Your daddy's rich but you're not

My recurring income right now is no where near what he was getting when he retired from the bench in 1998 (corrected for inflation.) He passed away in 2005 leaving several properties. I’m still mortgaging the only one I have. He left substantial cash both from savings and retirement benefits. I am one of seven beneficiaries, including our mother, and I have enough troubles raising just one kid.

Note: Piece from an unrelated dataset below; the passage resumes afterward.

Relaxed structures: CsMnO4

In CsMnO4, one Mn atom in 4 was replaced by Fe or Re. All runs used one cell of 24 atoms, in which the atoms and the lattice relaxed.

Just taking a break from work.

I think you may be comparing apples and oranges. You say, “…when he retired from the bench.” So I’m assuming you’re early/mid career comparing with the end of a career. Also, it really depends on the job. I think my kids will have the same issue–I’m an engineer, they will both be teachers. They will not have the same standard of living at 50 as I now have. Its what they are happy doing. Both could have been engineers or accountants, but they would have had to work hard at it–the math and science didn’t come as easy to them as it did to me. My son enjoys history, my daughter enjoys working with small children. They won’t be pulling in the cash, but they will be doing what they enjoy

Good one. Still, I have to be honest with myself. I’m not as talented as our father. He was a muddy-footed farm boy and he made judge. We were raised in a middle-income environment, the advantage of which no kid can comprehend. Best we could do, as you pointed out, is to do what we like to do and be the best at it. And thank the old man while he’s still around (unless there are other big issues in the home.)

And we all know that money is the only important thing in life, right?

You said it.

There is another way to look at this.

He was rich, while raising kids and perhaps putting them through school.
But that doesn’t necessarily mean he was rich enough to set up all (seven?) of his ADULT heirs to be rich as well.

I had several friends who came from money - one from a LOT of money - and now that they are older, not one of them comes close to having the money their parents had. In part because they didn’t become doctors/lawyers (like their parents) and in part because the money they inherited set them up with a house and maybe some small investments, but nowhere near the lap of luxury they had been used to.

He retired from a bench?!

I hope to retire to a bench, hopefully one with decent padding. :stuck_out_tongue:

Well considering the salaries for even the bench-warmers in the NFL my guess is he made some pretty fair coin.

I think we mostly kinda assume we are going to do as well as, or better than, our parents. Often because our parents may have done a little better than their parents. And we tend to remember how we lived when we were in high school, when things were rolling along, rather than remember how things were when we were very young and our parents were maybe just starting out and struggling more. Like a lot of kids-of-some-privilege, we don’t have a sense of the work or struggle our parents went through to get to a comfort level. We just think that comfort is the norm.

Well, it’s not.

Just like a ball player who starts out “good enough”, then has a stellar year or two, and descends back to “good enough”, we always think that the stellar is the norm, and the good enough is somehow the anomaly. We attribute the early “good enough” to being a beginner, and the later “good enough” to the normal decline due to age. We over emphasize the success, and de-emphasize the lack of success. However, the real story is that “good enough” is the norm, and stellar is the anomaly.

It’s the same with life. Comfort is not the norm, it is the anomaly.